Chesapeake, Va., is located just across the border from North Carolina. The town is steeped in the Confederate history so predominant in the South, but the area’s waterways made it a pivotal route on the Underground Railroad, providing safe travel and haven to escaped slaves whose stories also infuse Chesapeake’s history with a rally cry to freedom’s resolve.
The Dismal Swamp’s dense, tangled thorns, muddy terrain, and enormous size enabled hundreds, maybe thousands, of escaped slaves to live here undetected. The Dismal Swamp Canal alternatively offered refugees passage to freer lands. Free African Americans settled several towns in the area, including Cuffeytown, whose origins can be traced as far back as the 1700s. African Americans who fought in the United States Colored Troops during the Civil War later founded a church in Cuffeytown and 13 of them have their final resting place there.
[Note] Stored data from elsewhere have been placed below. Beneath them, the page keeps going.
crystal; symmetry; case; theory; remark; result
N_O in a-InGaZnO4 (cooling rate 3 K/ps); -; original O-site coordination: Ga, Zn and In at 1.87, 2.06 and 2.12 Å, respectively; r2SCAN; "a learned potential made the glass; not checked against measurements, and a related check on crystals missed; one site in one model"; "incorporation energy of ½N2 into the O vacancy (initial charge 0, final charge -1, Fermi energy at the CBM, negative if exothermic) -0.08 eV; incorporation energy of ½N2 into the O vacancy (initial charge +2, final charge -1, Fermi energy at the CBM, negative if exothermic) 0.19 eV"
gaseous SiMe3; -; name: trimethylsilyl radical; ωB97M-V//ωB97X-D3(BJ); -; "proportion of Si 3p character in the vertically ionised molecular orbital 65 %; proportion of Si 3s character in the vertically ionised molecular orbital 11 %; proportion of H 1s character in the vertically ionised molecular orbital 11 %; proportion of C 2p character in the vertically ionised molecular orbital 7 %; RMS radius of the orbital vacated by vertical ionization 1.7 Å"
an extra Na atom in amorphous TeO2; -; charge +1, Fermi level at mid-gap, mean over cells' lowest sites; PBEsol on r2SCAN geometries; "not checked against measurements; a learned potential made the glass"; "insertion energy relative to bulk Na -2.28 eV; solution energy relative to a free Na atom -3.43 eV"
fluorinated monoclinic ZrO2(-111) surface at a F coverage of 18.0 nm⁻²; -; reaction Zr* + 4 F* + 3 SiBr4(g) → Zr vacancy + ZrFBr3(g) + 3 SiFBr3(g) at a top Zr atom (originally bonded to already come out onto the surface, 6.4 Å from its site, and has 6 F), rebuilt surface geometry, in-plane cell area 1.33 nm²; ωB97M-V//r2SCAN+rVV10; "r2SCAN+rVV10 missed its lab check on which materials etch; the surface has many rebuilt forms, and lower ones may exist; the surface is metastable, as it has a lower form"; ΔE_rxn per atom removed (overall reaction) 1.57 eV
CH2C adsorbed on Si-terminated ZrSi2(021) (axes c < a < b); -; -; rev-vdW-DF2; -; "sum of net atomic Bader charges over the adsorbate -1.34 e; Δφ on adsorption at 0.92 nm² per adsorbate -0.24 eV; maximum harmonic vibrational wavenumber of the adsorbate 3030 1/cm"
an adlayer of atomic O on Ni/Si-terminated NiSi(010) (axes b < a < c); -; 1.16 nm² cell; rev-vdW-DF2; "the surface itself rearranges; at best metastable in rev-vdW-DF2; may be far too high, as forms that rebuild the surface were set aside"; "WF at 17.3 per nm² 6.16 eV; q_Bader per adsorbate (average, 17.3 nm⁻²) -1.48 e"
Pca21-phase HfO2 in which Zr fills adjacent cation planes normal to a in turn, on 75% of the cation sites; -; fully relaxed (zero stress), Zr24Hf8O64 supercell, single ferroelectric domain, Voigt axes 1 ∥ long lattice vector and 3 ∥ P counted from fluorite; LDA; not checked against measurements; "piezoelectric coefficient e33 -1.70 C/m²; piezoelectric coefficient e31 -1.23 C/m²; piezoelectric coefficient e32 -1.63 C/m²; piezoelectric coefficient e15 -0.18 C/m²; piezoelectric coefficient e24 0.75 C/m²"
diamond cubic Si; Fd-3m; Sn on Si's site next to interstitial C, charge -1, spin 1/2, about Cs symmetry, nucleus: Si with 1 C at 1.79 Å and 3 Si at 2.32 to 2.41 Å, 3.1 Å from the atom with the most spin; r2SCAN on HSE06 geometries; probably depends on the cell's size; site spin magnetisation (Voronoi-cell integration) 0.012 electrons
hydroxylated wurtzite ZnO(0001), with 5.6 bridging OH per nm², after adsorbing 7.4 HCl per nm²; -; 1.08 nm² cell; r2SCAN+rVV10; "a rebuilt layer, which a real surface needn't reach; the polar slab has an unscreened field"; "mean q_Bader(Zn) before modification, lifted surface Zn bonded to 1 added Cl atoms 1.34 e; Bader charge after modification (mean), lifted surface Zn bonded to 1 added Cl 1.30 e; average length of the intact Zn–O back bonds before surface modification (lifted surface Zn bonded to 1 added Cl) 2.155 Å; average length of the intact Zn–O back bonds after surface modification (lifted surface Zn bonded to 1 added Cl) 1.966 Å"
amorphous multicomponent oxide with In, Ga and Zn cations in a mole ratio of 5:1:6; -; "O atom (bonded to 1 In and 3 Zn; 2.98 Å from the defect) at an O vacancy holding one H (charge +1; as H on metal; the missing O was bonded to 2 In and 2 Zn; nearest metals Zn at 2.2 Å, In at 2.2 Å, Zn at 2.6 Å, Zn at 2.6 Å and In at 2.7 Å)"; r2SCAN; "not checked against measurements; a learned potential made the glass; without the cell's charged background, about 0.2 eV higher per unit of positive charge; with the core hole its sign may differ"; "initial-state chemical shift of the O 1s binding energy from its mean in the defect-free film 0.28 eV; O 1s binding energy shift in the initial-state approximation, relative to the same atom without the defect 0.00 eV"
amorphous indium-zinc oxide (5:1 In:Zn); -; "O atom (bonded to 3 In and 1 Zn; 2.52 Å from the defect) at an O vacancy (charge 0; the missing O was bonded to 4 In; nearest metals In at 2.0 Å, In at 2.1 Å, In at 2.3 Å, In at 2.4 Å and In at 3.5 Å)"; HSE06 on r2SCAN geometries; "such values missed their lab check; a learned potential made the glass; it may ionize in a larger cell"; ¹⁷O quadrupole coupling constant (C_Q) 2.11 MHz
K6ZnBi5; Pmmn; r2SCAN structure, axes a < c < b; r2SCAN + Boltzmann transport with a constant relaxation time; "this method missed its lab check on Hall coefficients for a constant mean free path; without dispersion, so weakly bound layers or chains may lie too far apart; its Fermi surface is small, so slight doping could change this greatly; the mean Hall coefficient's sign depends on the scattering that is assumed; so anisotropic that a polycrystal's value can lie far from the mean; numerically unsure, as it hardly conducts in one direction"; "normal Hall coefficient at 295 K (low field along a, negative for n-type conduction) -477 ×10⁻¹⁰ m³/C; normal Hall coefficient at 295 K (low field along b, negative for n-type conduction) -39.0 ×10⁻¹⁰ m³/C; low-field ordinary RH (295 K, H ∥ c) -9.27 ×10⁻¹⁰ m³/C; direction-averaged initial slope dρ_H/dB of the ordinary Hall resistivity at 295 K (negative if electron-like) -175 ×10⁻¹⁰ m³/C"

Many more residents of Chesapeake enlisted and fought with USCT regiments and visitors to the area will find Civil War Trails markers interpreting their stories and those of other African Americans throughout the region. You can also pay homage at the Unknown and Known Afro-Union Civil War Soldiers Memorial, where Sergeant Miles James, a Medal of Honor recipient, is memorialized. According to his medal citation, on September 29, 1864, James distinguished himself at the Battle of Chaffin’s Farm. Members of the Chesapeake-based United States Colored Troops Descendants collected donations and placed the marker there.
E. Curtis Alexander, officer-in-charge of the 139-member group, said at its dedication, “I know this is Confederate territory, but we’re all Americans.”